COLUMN LEFT : Use Might in Service of Right : Bush has done the correct thing in the gulf. But he’s weakened by America’s inconsistency.
In the world of so-called Realpolitik, the law is the Golden Rule--that is, he who has the gold, rules. In key countries of the Middle East, the color of gold is black. The black gold referred to is oil.
It is said that Iraqi President Saddam Hussein illegally invaded Kuwait (and intended to invade Saudi Arabia) to gain control of up to 45% of the world’s oil reserves. With control of such a vital raw material, the destiny of modern industrial states would be largely in his hands. By manipulating the price and availability of oil, he could accrue great wealth and power and maintain a death grip on the world’s economic well-being.

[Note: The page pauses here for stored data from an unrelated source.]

Relaxed point defects in Si2N2O (Cmc21)

Each is one defect in a periodic cell, named by the atoms that it adds and removes. Nearby atoms may have rearranged, and its site needn't be the most stable one. Unless it was free, the lattice is the bulk crystal's, which may come from another functional.

One interstitial O atom (N32O17Si32, charge -1, atomic moments summing to 0.8 μB), loosely relaxed in r2SCAN:
81
Lattice="8.885 -5.5016 0 -8.885 -5.5016 0 0 -5.5016 -9.7122" pbc="T T T"
N -2.516 -14.493 -9.059
N 2.502 -14.472 -9.087
N -6.953 -11.723 -9.094
N -1.88 -11.67 -9.111
N 1.972 -11.706 -9.089
N 6.951 -11.703 -9.096
N -2.454 -8.942 -9.113
N 2.592 -8.948 -9.081
O 0.006 -15.379 -8.559
O 4.45 -12.648 -8.601
O 0.063 -9.827 -8.581
Si -2.985 -12.894 -8.501
Si -1.517 -10.181 -8.355
Si -2.853 -7.441 -8.36
Si 2.88 -12.962 -8.335
Si -7.312 -10.212 -8.332
Si 1.631 -10.186 -8.335
Si 7.307 -10.188 -8.337
Si 2.845 -7.428 -8.267
O -4.516 -12.449 -8.041
N -2.429 -13.077 -6.748
N 2.505 -13.117 -6.663
N -6.931 -10.371 -6.659
N 1.995 -10.374 -6.665
N -1.905 -10.315 -6.689
N 6.902 -10.326 -6.677
N -2.517 -7.581 -6.683
N 2.318 -7.656 -6.643
O -4.431 -9.438 -6.154
O 0.019 -12.153 -6.132
O 4.432 -9.342 -6.144
O -0.056 -6.627 -6.138
Si 6.023 -9.024 -5.966
Si 1.591 -11.864 -5.906
Si -1.574 -11.849 -5.949
Si -6.005 -9.129 -5.908
Si -2.853 -9.103 -5.938
Si 2.851 -9.101 -5.891
Si 1.518 -6.36 -5.886
Si -1.628 -6.317 -5.93
N -1.968 -11.671 -4.264
N -2.477 -8.932 -4.277
N 6.392 -8.911 -4.273
N -1.996 -6.162 -4.27
N 1.964 -11.713 -4.234
N -6.388 -8.97 -4.239
N 2.489 -8.967 -4.215
N 1.916 -6.215 -4.218
O -0.011 -4.367 -3.757
O -0.006 -9.889 -3.692
O -4.442 -7.145 -3.652
O 4.425 -7.115 -3.737
Si -1.6 -10.175 -3.457
Si 1.567 -10.211 -3.466
Si -6.026 -7.464 -3.468
Si 2.861 -7.451 -3.474
Si -2.852 -7.437 -3.525
Si 6.01 -7.413 -3.503
Si -1.594 -4.66 -3.52
Si 1.555 -4.695 -3.471
N -2.31 -7.614 -1.91
N 1.968 -10.357 -1.801
N -2.008 -10.284 -1.799
N -6.453 -7.623 -1.82
N 2.506 -7.597 -1.798
N 6.384 -7.563 -1.827
N -1.942 -4.815 -1.843
N 1.905 -4.832 -1.798
O 4.395 -4.098 -1.456
O 0.031 -6.653 -1.308
O -4.426 -3.906 -1.291
O -0.026 -1.113 -1.316
Si -7.33 -6.361 -1.052
Si -1.534 -6.309 -1.07
Si 7.276 -6.282 -1.072
Si -2.85 -3.574 -1.068
Si 2.89 -3.609 -1.068
Si 2.883 -9.111 -1.048
Si -3.023 -8.976 -0.998
Si 1.594 -6.345 -1.048
O -3.862 -7.423 -0.445

One interstitial N atom (N33O16Si32, charge +1), loosely relaxed in r2SCAN:
81
Lattice="8.885 -5.5016 0 -8.885 -5.5016 0 0 -5.5016 -9.7122" pbc="T T T"
N 2.541 -14.332 -9.183
N -2.578 -14.484 -9.06
N -1.933 -11.721 -9.093
N 7.013 -11.72 -9.082
N -6.895 -11.579 -9.124
N 1.964 -11.622 -9.114
N -2.507 -8.961 -9.096
N 2.463 -8.855 -9.104
O -0.05 -15.198 -8.786
O 4.482 -12.542 -8.676
Si -7.376 -10.022 -8.568
O -0.009 -9.841 -8.577
O -4.451 -12.571 -8.483
Si 2.92 -12.843 -8.39
Si 7.326 -10.189 -8.359
Si 1.57 -10.122 -8.353
Si -2.86 -7.439 -8.365
Si -2.874 -12.947 -8.319
Si -1.575 -10.203 -8.346
Si 2.844 -7.358 -8.327
N -7.001 -9.913 -6.847
N -2.416 -13.116 -6.667
N 2.611 -12.971 -6.678
N -1.937 -10.352 -6.671
N 1.977 -10.277 -6.686
N -2.613 -7.6 -6.675
N 2.457 -7.574 -6.651
N 1.092 -5.382 -6.691
N -1.809 -4.889 -6.645
O 0.061 -12.152 -6.197
O 4.519 -9.416 -6.176
O -4.45 -9.507 -6.144
Si -1.516 -11.852 -5.917
Si 1.61 -11.769 -5.925
Si -2.862 -9.129 -5.912
Si 2.951 -9.087 -5.931
Si 6.106 -9.117 -5.906
Si -5.903 -8.915 -5.847
Si -1.649 -6.45 -5.849
O -0.204 -7.244 -5.743
Si 1.322 -6.761 -5.653
N 2.518 -8.872 -4.27
N -1.859 -11.693 -4.24
N 1.962 -11.625 -4.25
N -2.513 -8.956 -4.238
N -6.444 -8.885 -4.247
N 6.434 -8.943 -4.234
N -2.064 -6.178 -4.215
N 1.987 -6.187 -4.204
O -4.473 -7.155 -3.75
O -0.008 -4.447 -3.804
O 0.011 -9.789 -3.707
O 4.526 -7.076 -3.75
Si -1.554 -10.17 -3.475
Si 1.583 -10.113 -3.497
Si -2.907 -7.458 -3.457
Si -6.045 -7.38 -3.471
Si 2.97 -7.387 -3.474
Si 6.094 -7.427 -3.489
Si -1.582 -4.71 -3.476
Si 1.562 -4.67 -3.494
N -1.96 -10.332 -1.806
N 1.985 -10.261 -1.834
N -2.512 -7.596 -1.792
N 6.456 -7.586 -1.816
N -6.377 -7.528 -1.811
N 2.573 -7.505 -1.825
N -1.896 -4.841 -1.796
N 1.911 -4.773 -1.821
O -4.388 -3.894 -1.372
O 0.024 -6.696 -1.307
O 4.411 -3.906 -1.309
O 0.043 -1.093 -1.319
Si 2.947 -9.022 -1.119
Si -1.553 -6.366 -1.052
Si -7.275 -6.271 -1.082
Si 1.584 -6.302 -1.074
Si 7.349 -6.33 -1.058
Si -2.819 -3.59 -1.067
Si 2.851 -3.543 -1.059
Si -2.899 -9.107 -1.038

One interstitial N atom (N33O16Si32, charge +3), loosely relaxed in r2SCAN:
81
Lattice="8.885 -5.5016 0 -8.885 -5.5016 0 0 -5.5016 -9.7122" pbc="T T T"
N 2.544 -14.307 -9.166
N -6.903 -11.572 -9.159
N 2.014 -11.576 -9.153
N 5.615 -9.504 -9.205
N 2.563 -8.828 -9.172
N -1.906 -11.683 -9.089
N -2.518 -8.993 -9.105
N -1.733 -6.328 -9.008
O 4.538 -12.53 -8.61
O 0.039 -15.28 -8.547
N 4.82 -9.874 -8.502
O 0.058 -9.734 -8.514
Si 2.938 -12.82 -8.391
O -4.438 -12.398 -8.366
Si -1.479 -10.15 -8.413
Si 1.651 -10.09 -8.375
Si -7.207 -10.045 -8.418
Si 2.846 -7.31 -8.368
Si -2.828 -7.506 -8.326
Si -0.977 -5.308 -7.876
Si -2.966 -12.114 -7.836
N -2.177 -10.583 -6.804
N 2.587 -12.991 -6.715
N -6.925 -10.222 -6.741
N 2.031 -10.247 -6.722
N 2.369 -7.505 -6.734
N -2.374 -13.141 -6.632
N 6.81 -10.433 -6.622
N -2.447 -7.732 -6.639
O -0.122 -6.334 -6.565
O 0.11 -12.052 -6.184
O -4.491 -9.461 -6.152
O 4.416 -9.194 -6.163
Si 1.693 -11.742 -5.952
Si 1.554 -6.204 -6.008
Si -2.938 -9.212 -5.892
Si 5.992 -9.1 -5.896
Si -6.035 -9.002 -5.934
Si 2.835 -8.968 -5.933
Si -1.431 -11.952 -5.827
Si -1.705 -6.422 -5.826
N 2.039 -11.579 -4.287
N -6.451 -8.853 -4.28
N 2.468 -8.823 -4.279
N 1.85 -6.112 -4.326
N -1.858 -11.768 -4.202
N -2.508 -9.047 -4.228
N 6.301 -8.992 -4.21
N -1.859 -6.291 -4.17
O 0.014 -9.84 -3.779
O -4.4 -7.132 -3.804
O 4.446 -7.002 -3.762
O -0.078 -4.293 -3.826
Si -1.511 -10.249 -3.479
Si 1.603 -10.094 -3.527
Si -2.867 -7.505 -3.486
Si 5.987 -7.452 -3.46
Si -5.994 -7.357 -3.54
Si 2.853 -7.315 -3.545
Si -1.603 -4.696 -3.469
Si 1.488 -4.591 -3.549
N 1.937 -10.215 -1.854
N -6.345 -7.469 -1.868
N 2.509 -7.459 -1.872
N 1.794 -4.733 -1.86
N -1.935 -10.389 -1.794
N -2.54 -7.648 -1.779
N 6.408 -7.593 -1.784
N -1.971 -4.884 -1.806
O 4.311 -3.963 -1.588
Si -3.021 -9.203 -1.357
O -4.449 -3.871 -1.362
O 0.059 -1.128 -1.357
O -0.019 -6.702 -1.264
Si 2.773 -3.508 -1.173
Si 2.882 -8.973 -1.135
Si 1.543 -6.271 -1.095
Si -7.27 -6.23 -1.124
Si -2.883 -3.614 -1.076
Si -1.589 -6.391 -1.046
Si 7.389 -6.395 -1.028

One interstitial N atom (N33O16Si32, charge -1), loosely relaxed in r2SCAN:
81
Lattice="8.885 -5.5016 0 -8.885 -5.5016 0 0 -5.5016 -9.7122" pbc="T T T"
N -2.648 -14.477 -9.064
N 2.619 -14.475 -9.072
N -6.999 -11.682 -9.06
N -1.959 -11.728 -9.085
N 1.977 -11.712 -9.072
N 6.99 -11.722 -9.07
N -2.49 -8.967 -9.082
N 2.489 -8.941 -9.07
O 0.004 -9.908 -8.589
O 4.483 -12.591 -8.543
O -4.485 -12.548 -8.548
Si 7.359 -10.144 -8.4
N 0.05 -15.058 -8.324
Si -2.92 -12.957 -8.329
Si 2.915 -12.951 -8.319
Si -1.574 -10.219 -8.336
Si 1.581 -10.204 -8.325
Si -7.263 -10.147 -8.277
Si -2.829 -7.441 -8.328
Si 2.833 -7.418 -8.32
N -2.519 -13.095 -6.658
N -1.929 -10.357 -6.661
N 6.879 -10.36 -6.687
N -2.447 -7.606 -6.661
N 2.525 -13.092 -6.644
N -6.85 -10.351 -6.615
N 1.935 -10.344 -6.649
N 2.47 -7.593 -6.648
O 0.006 -12.193 -6.133
O -4.404 -9.401 -6.119
O 4.421 -9.412 -6.113
O 0.012 -6.625 -6.108
Si -1.573 -11.874 -5.909
Si 1.579 -11.862 -5.897
Si -5.975 -9.089 -5.867
Si -2.825 -9.098 -5.903
Si 2.851 -9.094 -5.893
Si 6.01 -9.117 -5.912
Si -1.576 -6.32 -5.918
Si 1.589 -6.333 -5.876
N -1.947 -11.712 -4.243
N 1.959 -11.699 -4.229
N 6.402 -8.959 -4.233
N -6.374 -8.941 -4.199
N -2.467 -8.949 -4.236
N 2.47 -8.942 -4.225
N -1.947 -6.201 -4.234
N 1.967 -6.197 -4.203
O -0.005 -9.897 -3.661
O -4.431 -7.123 -3.692
O 4.454 -7.143 -3.7
O 0.011 -4.378 -3.718
Si -1.59 -10.212 -3.466
Si 1.578 -10.197 -3.457
Si 6.035 -7.452 -3.462
Si -2.852 -7.448 -3.471
Si 2.879 -7.448 -3.457
Si -1.566 -4.699 -3.474
Si 1.584 -4.688 -3.455
Si -6.01 -7.427 -3.441
N -2.061 -10.383 -1.84
N 2.017 -10.349 -1.814
N -6.406 -7.564 -1.776
N -2.473 -7.604 -1.803
N 2.512 -7.589 -1.785
N 6.426 -7.592 -1.796
N -1.928 -4.851 -1.798
N 1.94 -4.833 -1.781
O 0.004 -1.199 -1.395
O 0.016 -6.658 -1.279
O -4.404 -3.905 -1.333
O 4.41 -3.877 -1.333
Si -2.836 -3.592 -1.051
Si -2.894 -9.107 -1.043
Si 2.911 -9.104 -1.042
Si -1.562 -6.366 -1.04
Si 1.586 -6.353 -1.029
Si -7.348 -6.306 -1.03
Si 7.347 -6.315 -1.032
Si 2.851 -3.573 -1.037
O -0.262 -9.79 -0.089

One interstitial N atom (N33O16Si32, charge -3), loosely relaxed in r2SCAN:
81
Lattice="8.885 -5.5016 0 -8.885 -5.5016 0 0 -5.5016 -9.7122" pbc="T T T"
N -1.973 -11.684 -9.161
N 2.006 -11.66 -9.172
N -2.491 -14.454 -9.129
N 2.481 -14.436 -9.139
N -6.908 -11.69 -9.126
N 6.92 -11.708 -9.117
N -2.462 -9.002 -9.073
N 2.494 -8.973 -9.093
O 0.019 -9.573 -8.897
O -0.004 -15.399 -8.636
O 4.448 -12.658 -8.581
O -4.429 -12.643 -8.589
Si -2.835 -12.92 -8.363
Si 2.85 -12.912 -8.371
Si -7.307 -10.183 -8.377
Si 7.301 -10.199 -8.37
Si -2.852 -7.509 -8.364
Si 2.875 -7.476 -8.369
Si 1.396 -10.265 -8.273
Si -1.293 -10.346 -8.204
N -0.024 -11.456 -7.281
N -2.396 -13.086 -6.727
N 2.385 -13.065 -6.742
N -6.961 -10.318 -6.7
N 2.024 -10.311 -6.669
N 6.955 -10.334 -6.692
N -2.501 -7.576 -6.678
N 2.514 -7.559 -6.687
N -2.047 -10.335 -6.641
O -4.513 -9.311 -6.151
O 4.498 -9.33 -6.155
Si 1.257 -11.867 -6.055
O 0.005 -6.667 -6.139
Si -1.28 -11.888 -6.025
Si -6.094 -9.016 -5.954
Si -2.913 -9.101 -5.933
Si 2.903 -9.091 -5.941
Si 6.081 -9.038 -5.947
Si -1.583 -6.345 -5.935
Si 1.589 -6.33 -5.94
O 0.002 -12.749 -5.323
N -2.006 -11.643 -4.297
N 2.009 -11.62 -4.32
N -6.43 -8.902 -4.275
N -2.515 -8.921 -4.256
N 2.499 -8.904 -4.268
N 6.417 -8.923 -4.267
N -1.973 -6.18 -4.267
N 1.984 -6.164 -4.275
O -0.005 -9.841 -3.733
O -4.456 -7.113 -3.71
O 4.459 -7.12 -3.709
O -0.002 -4.428 -3.741
Si -1.596 -10.196 -3.539
Si 1.588 -10.183 -3.547
Si -6.062 -7.377 -3.541
Si -2.884 -7.429 -3.504
Si 2.885 -7.419 -3.511
Si 6.061 -7.399 -3.523
Si -1.585 -4.674 -3.51
Si 1.583 -4.659 -3.519
N 1.964 -10.314 -1.851
N -1.963 -4.828 -1.854
N 1.966 -4.812 -1.861
N -1.962 -10.328 -1.841
N -6.408 -7.57 -1.844
N -2.477 -7.576 -1.842
N 2.489 -7.566 -1.847
N 6.414 -7.591 -1.831
O 0.008 -6.63 -1.336
O -4.427 -3.878 -1.307
O 4.435 -3.874 -1.324
O 0.003 -1.106 -1.306
Si -2.87 -9.081 -1.085
Si 2.879 -9.073 -1.091
Si -7.3 -6.319 -1.086
Si -1.575 -6.317 -1.077
Si 1.587 -6.306 -1.087
Si 7.303 -6.335 -1.079
Si -2.833 -3.595 -1.014
Si 2.849 -3.575 -1.044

By the same token, the United States used its economic and military might to maneuver in the world community--the U.N. Security Council, the Arab League, our NATO allies and Japan--to isolate Iraq. The big kid on the block justified his actions in the name of national security and world stability. Realpolitik’s Golden Rule seems to be operative on both sides.

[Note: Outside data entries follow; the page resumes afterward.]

Relaxed surfaces of BiLaTeO2 (Cmcm)

Miller indices refer to the conventional cell with roughly a = 5.8 Å, b = 13.0 Å, c = 5.7 Å. A slab's termination, or an adsorbate's site, needn't be the most stable one. Unless it was free, the lattice is the bulk crystal's, which may come from another functional.

A (010) slab (4 Bi, 4 La, 8 O and 4 Te atoms), relaxed in r2SCAN:
20
Lattice="5.7483 0 0 0 5.7501 0 0 0 28.4743" pbc="T T F"
Te 0 1.438 8.05
La 0 4.313 9.762
Bi 2.874 1.438 9.877
O 1.507 2.922 11.014
O 4.241 2.922 11.014
O 1.507 5.703 11.014
O 4.241 5.703 11.014
La 0 1.438 12.233
Bi 2.874 4.313 12.216
Te 0 4.313 14.222
Te 2.874 1.438 14.253
La 2.874 4.313 16.242
Bi 0 1.438 16.258
O 1.367 0.047 17.46
O 4.381 0.047 17.46
O 1.367 2.828 17.46
O 4.381 2.828 17.46
Bi 0 4.313 18.598
La 2.874 1.438 18.712
Te 2.874 4.313 20.424

A (110) slab (6 Bi, 6 La, 12 O and 6 Te atoms), relaxed in r2SCAN:
30
Lattice="5.7501 0 0 0 7.0738 0 0 0 30.4793" pbc="T T F"
Bi 1.438 5.991 8.303
Te 4.313 4.016 8.642
O 0.086 0.477 8.758
O 2.789 0.477 8.758
La 1.438 2.251 9.437
La 4.313 0.005 10.413
Te 1.438 5.293 11.19
O 0.013 1.791 11.346
O 2.862 1.791 11.346
Bi 4.313 3.366 12.02
Bi 1.438 1.357 13.094
O 0.019 2.934 13.87
O 2.856 2.934 13.87
Te 4.313 6.396 13.917
La 1.438 4.674 14.799
La 4.313 2.333 15.68
Te 1.438 0.611 16.562
O 2.894 4.073 16.609
O 5.731 4.073 16.609
Bi 4.313 5.65 17.386
Bi 1.438 3.641 18.459
O 2.888 5.216 19.134
O 5.737 5.216 19.134
Te 4.313 1.714 19.289
La 1.438 7.002 20.066
La 4.313 4.755 21.042
O 2.961 6.53 21.721
O 5.664 6.53 21.721
Te 1.438 2.991 21.837
Bi 4.313 1.015 22.176

A (131) slab (8 Bi, 8 La, 16 O and 8 Te atoms), relaxed in r2SCAN:
40
Lattice="8.1306 0 0 2.0345 8.8861 0 0 0 26.0358" pbc="T T F"
O 3.157 8.021 7.856
O 7.048 8.101 7.972
Te 5.07 3.131 8.546
La 3.035 5.874 8.531
La 2.925 0.129 8.637
Te 1.027 3.209 8.672
Bi 7.043 5.768 8.67
Bi 8.852 8.881 8.788
O 5.101 6.696 9.427
O 9.086 6.792 9.384
O 7.082 5.443 10.826
O 3.061 5.432 10.903
Te 5.146 0.276 11.429
La 7.13 3.075 11.408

Our national interest will be served and the chances for world stability enhanced to the degree that we fight for human rights measured by these yardsticks: fight for everyone’s right to self-determination; fight to strengthen and increase the rule of international law; contribute to the development of underdeveloped nations, and fight for a fairer distribution of the world’s resources, income and wealth, applying these principles consistently everywhere.
Bush’s actions to date have been prudent, skillful and in proportion. In other words, he has fundamentally been right.
In the final analysis, might may be used as a deterrent from aggression, but right must be the justification for acting. Bush is weakened by inconsistency in the application of these principles.
The moral authority of the United States was weakened when we illegally mined the harbors in Nicaragua. When the World Court found us guilty of violating international law, we ignored its verdict. By contrast, we later wanted to use the World Court’s decision against Iran in the Persian Gulf crisis. In other words, the issue was not international law and right, but might.
When we locked out the press, paid off allies in the region to “invite” us into Grenada and illegally invaded a tiny island nation of 110,000 people without a standing army--using the excuse that American students were at risk and Cubans were building an airport to be used as a Soviet military base--we were operating on the principle of might, not right.
We used the same fundamental principle in Panama, even though the situation was complicated and clouded by U.S.-financed elections that were ignored by Gen. Manuel A. Noriega. That still did not give us the right to violate the native Panamanians’ drive for self-determination. We sacrificed the lives of two dozen Americans and countless Panamanians in the process. And the Panamanians are still suffering because we have not paid them for the destruction of our invasion.
Hussein was wrong when he violated Kuwait’s right to self-determination and broke international law by invading a sovereign country. He is right, however, and gets a strong hearing in the Arab world, when he says that Israel and Syria are wrong for invading and occupying Lebanon, and that Israel is wrong for occupying the West Bank and Gaza and denying Palestinians their human rights and self-determination.
Kuwait and Saudi Arabia should not ignore the message (even though the messenger may be flawed) from many of their fellow Arabs about the grave disparity between the rich Persian Gulf states and the masses of poor in the region.
Neither should they ignore the structures of their own societies. Much of the democratic industrialized world came to their rescue with mixed emotions. They came because they needed to protect the oil for their own interests. But they were also keenly aware that they were propping up a feudal society in which the rights of the common people and women are less than others, and other freedoms (of the press, for one) are denied.
The United States should practice the democratic principles it preaches, even as it backs them up with economic and military strength. Then, when we must act, we will have the moral authority to gain the backing of the world community because we are right, and not just because we have might.